Question

If n is natural number then ${{9}^{2n}}-{{4}^{2n}}$is always divisible by:
A. 13
B. both 5 and 13
C. 5
D. none of the above

Answer 1

Hint: Factorise the given expression ${{9}^{2n}}-{{4}^{2n}}$ using the formula ${{a}^{2}}-{{b}^{2}}=\left( a+b \right)\left( a-b \right)$, then use the formula ${{a}^{n}}-{{b}^{n}}=\left( a-b \right)\left( {{a}^{n-1}}+{{a}^{n-2}}b+......+{{b}^{n-2}}a+{{b}^{n-1}} \right)$ to further expand the factor.
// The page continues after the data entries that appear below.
Relaxed structures: C6HF5O

A uniaxial stress strained C6HF5O along [100]. Positive strain is tensile. The atoms and the rest of the lattice relaxed, so that the only stress is the imposed one.

C6HF5O (Cc), relaxed in r2SCAN+D3(BJ) (our DFT code):
{"group": "Cc", "cell": {"a": 21.136, "b": 5.649, "c": 16.253, "beta": 117.44}, "sites": [["C", "4a", 0.0264, 0.2255, 0.9817], ["C", "4a", 0.0564, 0.0197, 0.0307], ["C", "4a", 0.0594, 0.1168, 0.7865], ["C", "4a", 0.0693, 0.3864, 0.9664], ["C", "4a", 0.072, 0.4783, 0.7208], ["C", "4a", 0.1037, 0.2759, 0.7725], ["C", "4a", 0.1284, 0.026, 0.5628], ["C", "4a", 0.1411, 0.3386, 0.9984], ["C", "4a", 0.1719, 0.1314, 0.0463], ["C", "4a", 0.2769, 0.3121, 0.3128], ["C", "4a", 0.2842, 0.3041, 0.4023], ["C", "4a", 0.3046, 0.4968, 0.2837], ["C", "4a", 0.3218, 0.486, 0.4624], ["C", "4a", 0.3418, 0.3223, 0.8445], ["C", "4a", 0.3501, 0.3286, 0.9342], ["C", "4a", 0.4568, 0.139, 0.2024], ["C", "4a", 0.487, 0.3426, 0.2527], ["C", "4a", 0.4997, 0.0203, 0.686], ["F", "4a", 0.0158, 0.1342, 0.5469], ["F", "4a", 0.041, 0.4173, 0.4182], ["F", "4a", 0.0886, 0.078, 0.3369], ["F", "4a", 0.1123, 0.3641, 0.2051], ["F", "4a", 0.1559, 0.2248, 0.6099], ["F", "4a", 0.1816, 0.4939, 0.9815], ["F", "4a", 0.2412, 0.139, 0.2538], ["F", "4a", 0.2946, 0.4979, 0.6964], ["F", "4a", 0.33, 0.483, 0.5495], ["F", "4a", 0.369, 0.1446, 0.8172], ["F", "4a", 0.3851, 0.155, 0.9932], ["F", "4a", 0.3875, 0.0952, 0.1705], ["F", "4a", 0.4473, 0.4977, 0.2703], ["F", "4a", 0.4571, 0.2326, 0.4488], ["F", "4a", 0.4712, 0.2155, 0.6365], ["H", "4a", 0.1898, 0.0963, 0.8402], ["H", "4a", 0.2615, 0.1272, 0.4885], ["H", "4a", 0.2702, 0.2148, 0.089], ["O", "4a", 0.1742, 0.2457, 0.8068], ["O", "4a", 0.2411, 0.0733, 0.0741], ["O", "4a", 0.2534, 0.1225, 0.4245]]}

C6HF5O (Cc), relaxed in rVV10 (our DFT code):
{"group": "Cc", "cell": {"a": 21.218, "b": 5.58, "c": 16.38, "beta": 117.33}, "sites": [["C", "4a", 0.0262, 0.2208, 0.9832], ["C", "4a", 0.0581, 0.0145, 0.0331], ["C", "4a", 0.06, 0.1203, 0.7874], ["C", "4a", 0.0673, 0.3867, 0.9652], ["C", "4a", 0.0705, 0.4866, 0.7192], ["C", "4a", 0.1034, 0.2823, 0.7713], ["C", "4a", 0.1302, 0.0268, 0.5637], ["C", "4a", 0.1393, 0.3433, 0.9958], ["C", "4a", 0.1721, 0.1355, 0.0446], ["C", "4a", 0.2776, 0.3126, 0.3122], ["C", "4a", 0.2839, 0.3006, 0.401], ["C", "4a", 0.3062, 0.4983, 0.7848], ["C", "4a", 0.3213, 0.4838, 0.4622], ["C", "4a", 0.3435, 0.3168, 0.8469], ["C", "4a", 0.3508, 0.3268, 0.9359], ["C", "4a", 0.4562, 0.1353, 0.2041], ["C", "4a", 0.4876, 0.3406, 0.2551], ["C", "4a", 0.4981, 0.0273, 0.6858], ["F", "4a", 0.0188, 0.1453, 0.552], ["F", "4a", 0.0367, 0.4151, 0.4153], ["F", "4a", 0.0905, 0.0781, 0.339], ["F", "4a", 0.1103, 0.3511, 0.2015], ["F", "4a", 0.1599, 0.2278, 0.6123], ["F", "4a", 0.1783, 0.4958, 0.4757], ["F", "4a", 0.2416, 0.137, 0.2514], ["F", "4a", 0.2969, 0.4887, 0.6973], ["F", "4a", 0.3282, 0.4781, 0.5493], ["F", "4a", 0.3719, 0.1334, 0.8212], ["F", "4a", 0.386, 0.1506, 0.9966], ["F", "4a", 0.3862, 0.0924, 0.1733], ["F", "4a", 0.4485, 0.4998, 0.7748], ["F", "4a", 0.4561, 0.241, 0.4516], ["F", "4a", 0.4683, 0.226, 0.6353], ["H", "4a", 0.191, 0.1021, 0.8385], ["H", "4a", 0.2599, 0.1127, 0.4857], ["H", "4a", 0.2707, 0.2257, 0.0862], ["O", "4a", 0.1741, 0.2535, 0.8039], ["O", "4a", 0.2418, 0.0797, 0.0709], ["O", "4a", 0.252, 0.1138, 0.4215]]}

C6HF5O (Cc), relaxed in r2SCAN+D3(BJ)-ATM (our DFT code):
{"group": "Cc", "cell": {"a": 21.195, "b": 5.666, "c": 16.309, "beta": 117.57}, "sites": [["C", "4a", 0.0267, 0.2248, 0.982], ["C", "4a", 0.0567, 0.0196, 0.0309], ["C", "4a", 0.0593, 0.117, 0.7864], ["C", "4a", 0.0694, 0.3851, 0.9665], ["C", "4a", 0.072, 0.4774, 0.721], ["C", "4a", 0.1036, 0.2752, 0.7723], ["C", "4a", 0.1285, 0.0263, 0.5627], ["C", "4a", 0.141, 0.3372, 0.9984], ["C", "4a", 0.1718, 0.1306, 0.0461], ["C", "4a", 0.277, 0.3123, 0.313], ["C", "4a", 0.2841, 0.3047, 0.4021], ["C", "4a", 0.3047, 0.4962, 0.2841], ["C", "4a", 0.3215, 0.4863, 0.4621], ["C", "4a", 0.3417, 0.3232, 0.8447], ["C", "4a", 0.3499, 0.3291, 0.9341], ["C", "4a", 0.457, 0.1388, 0.2025], ["C", "4a", 0.4871, 0.342, 0.2527], ["C", "4a", 0.4999, 0.0198, 0.6863], ["F", "4a", 0.0163, 0.1338, 0.5471], ["F", "4a", 0.0411, 0.4189, 0.4186], ["F", "4a", 0.0884, 0.0776, 0.3366], ["F", "4a", 0.1123, 0.3657, 0.2053], ["F", "4a", 0.156, 0.2247, 0.6096], ["F", "4a", 0.1814, 0.4918, 0.9814], ["F", "4a", 0.2413, 0.1396, 0.254], ["F", "4a", 0.295, 0.499, 0.6971], ["F", "4a", 0.3295, 0.4837, 0.5488], ["F", "4a", 0.369, 0.1463, 0.8177], ["F", "4a", 0.3848, 0.1559, 0.9931], ["F", "4a", 0.3878, 0.0948, 0.1707], ["F", "4a", 0.4474, 0.4963, 0.2702], ["F", "4a", 0.4575, 0.2331, 0.4495], ["F", "4a", 0.4714, 0.2146, 0.637], ["H", "4a", 0.1895, 0.0954, 0.8397], ["H", "4a", 0.2613, 0.1289, 0.4879], ["H", "4a", 0.2699, 0.2138, 0.0883], ["O", "4a", 0.1739, 0.2444, 0.8065], ["O", "4a", 0.2409, 0.0726, 0.0737], ["O", "4a", 0.2532, 0.1237, 0.4242]]}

Complete step-by-step answer:
We are given the term ${{9}^{2n}}-{{4}^{2n}}$ . We know, we can write ${{9}^{2n}}-{{4}^{2n}}$ as ${{\left( {{9}^{n}} \right)}^{2}}-{{\left( {{4}^{n}} \right)}^{2}}$ , which is of the form ${{a}^{2}}-{{b}^{2}}$ . We know the identity ${{a}^{2}}-{{b}^{2}}=\left( a+b \right)\left( a-b \right)$ . So, we can write ${{\left( {{9}^{n}} \right)}^{2}}-{{\left( {{4}^{n}} \right)}^{2}}$ as $\left( {{9}^{n}}+{{4}^{n}} \right)\left( {{9}^{n}}-{{4}^{n}} \right)$ .
Now, we can see that there are two factors of ${{9}^{2n}}-{{4}^{2n}}$ , i.e. $\left( {{9}^{n}}+{{4}^{n}} \right)$ and $\left( {{9}^{n}}-{{4}^{n}} \right)$ . Let’s see the first factor, i.e. $\left( {{9}^{n}}+{{4}^{n}} \right)$ . We know that we can expand $\left( {{9}^{n}}+{{4}^{n}} \right)$ using the formula ${{a}^{n}}+{{b}^{n}}=\left( a+b \right)\left( {{a}^{n-1}}-{{a}^{n-2}}b+......-{{b}^{n-2}}a+{{b}^{n-1}} \right)$ , when n is odd natural number. But we are given that n is any natural number. So, we cannot expand $\left( {{9}^{n}}+{{4}^{n}} \right)$. So, let’s see the second factor, i.e. $\left( {{9}^{n}}-{{4}^{n}} \right)$ . We know, we can expand $\left( {{9}^{n}}-{{4}^{n}} \right)$ using the formula ${{a}^{n}}-{{b}^{n}}=\left( a-b \right)\left( {{a}^{n-1}}+{{a}^{n-2}}b+......+{{b}^{n-2}}a+{{b}^{n-1}} \right)$ .
$\therefore \left( {{9}^{n}}-{{4}^{n}} \right)=\left( 9-4 \right)\left( {{9}^{n-1}}+{{9}^{n-2}}.4+{{.....4}^{n-2}}a+{{4}^{n-1}} \right)$
$\therefore {{9}^{2n}}-{{4}^{2n}}=\left( {{9}^{n}}+{{4}^{n}} \right)\left( 5 \right)\left( {{9}^{n-1}}+{{9}^{n-2}}.4+{{......9.4}^{n-2}}+{{4}^{n-1}} \right)$
Here, we can clearly see that 5 comes in the factor of ${{9}^{2n}}-{{4}^{2n}}$. So, we can say that ${{9}^{2n}}-{{4}^{2n}}$ is divisible by 5.
Therefore, we get the answer as option (C).

Note:While factorizing, make sure to use correct identities. Also, while doing calculations, take care of the signs, as sign mistakes are very common and can lead to wrong answers. The identities used in the problem must be remembered perfectly as confusion in the identities can lead to wrong answers. Students generally forget that ${{a}^{n}}+{{b}^{n}}=\left( a+b \right)\left( {{a}^{n-1}}-{{a}^{n-2}}b+......-{{b}^{n-2}}a+{{b}^{n-1}} \right)$ is valid only when n is odd number and mark option B as the answer, which is wrong. Such confusions should be avoided.